> [Supplied text]:
Fear and ego have a deceptive trick to keep themselves safe.
When it comes to a goal, something vital to us, they tell us it is impossible — so why even bother?
Fear/ego focus only on the outcome, not the process, and this is where we get stuck. The outcome seems too big, too daunting — it’s too big a risk.
But — the brain has a nifty little trick that, once we are aware of, we can utilize to make the “insurmountable” attainable.
We can work around the ego.
When I first decided to conquer my fear of public speaking (I was in prison when I made this goal), the biggest stage I could think of was the TED stage.
And it scared the absolute crap out of me.
Brene Brown, Sir Ken Robinson, people with 10’s of millions of views — and something important to say.
Who the hell was I to think I could share a stage with them? What could I possibly talk about?
It was too big, too scary, too much.
How do you build the Great Wall of China? One stone at a time.
I broke it down to the 1st smallest step I could take.
When I got out of prison, I Googled “public speaking.”
That was step 1.
2 — Researching the search results.
3 — Committing to attending a meeting.
4 — Volunteering to speak at the meeting.
Step after step, all the way to the TEDx stage.
I don’t know how many steps I took, nor does it matter. What matters is taking each step.
What matters is who we become on the way to our goal. The process is the reward.
When we break things down into the next smallest step, commit to taking that step, execute the step, and celebrate the step — our brain rewards us:
Dopamine. A pleasure hormone
Our brain wants us to succeed; otherwise, why would it give us pleasure?

> [Problem to work on]:
According to the text about fear, ego and reaching goals, what did the narrator Google after getting out of prison?

> [Source data]:
* ZnCd₂STe₂ (P3m1, no. 156), Cd(Zn)×, 24-atom host supercell: HSE06@PBE theoretical widest gap near the Fermi level 1.012 eV, theoretical gap between filled and empty levels 1.012 eV
* TiNbO4 (I-4m2), (100) surface, 5.9 Å film: LDA density of states within about 0.2 eV of the Fermi level 0.407 states/eV per atom, spin polarisation near the Fermi level 17.07 %, largest spin moment on one atom 0.242 μB
* ZnNaAs (P4/nmm, no. 129), (100)-oriented surface, 4.1 Å thick: PBEsol mean distance to the nearest neighbour 2.573 Å, distance between the film's outermost nuclei 2.204 Å, shortest distance between two atoms 2.428 Å
* Sr₃Ba (Fm3̄m, no. 225), Va(Ba)×, supercell size: 32 atoms, chemical potential limit: Ba-rich: r²SCAN formation energy 0.90 eV
* C (R3̄m, no. 166), atomically thin sheet, 1L: LDA work function 4.62 eV; vs observed: C (P63/mmc): work function 4.8 eV (film, 7 layers, Kelvin probe force microscopy in ultra-high vacuum)
* Al₈NiCuMo₂ (P4/mmm, no. 123): LDA formation energy -0.25 eV/atom
* ZnGaInO₄ (R3m, no. 160): SevenNet-l3i5 (machine-learned potential) volume 12.2 Å³/atom
* Ga3PSb2 (Imm2): LDA theoretical band gap 0.00 eV
* rhombohedral Bi₂Se₃, atomically thin sheet, 3 monolayers: HSE06 ionization energy 5.81 eV
* HfZrTi2O8 (Pmm2), In substituting for Ti (site 1 of 2), 1 in 4: vdW-DF-cx (remark: doubtful: it includes the strain energy of another functional's geometry) substitution energy 7.22 eV
* Si₂CGe (P3m1, no. 156), Ge(Si)× (4-fold site), 36-atom supercell, referenced to the pure elements: r²SCAN+D3(BJ) (remark: doubtful: it includes the strain energy of another functional's geometry) formation energy 0.56 eV
* SiGeO4 (P1): MACE-MPA-0 (machine-learned potential) formation energy -2.35 eV/atom
* AlMn₈Nb₂Zr (P3m1, no. 156): PBE (remark: doubtful) net magnetic moment 0.09 μB/atom
* TiZrN₂ (R3̄m, no. 166), (112̄0)-oriented surface, 6.3 Å thick: PBE surface energy 2.56 J/m2
* Ni3Al2Sb2 (Cm), (010) surface, 9.8 Å film: PBE density of states within about 0.2 eV of the Fermi level 0.521 states/eV per atom
* KO4I (I41/a), (001) surface, 9.7 Å film: PET-OMat-S (machine-learned potential) surface energy 0.14 J/m2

> [Task response]:
"public speaking"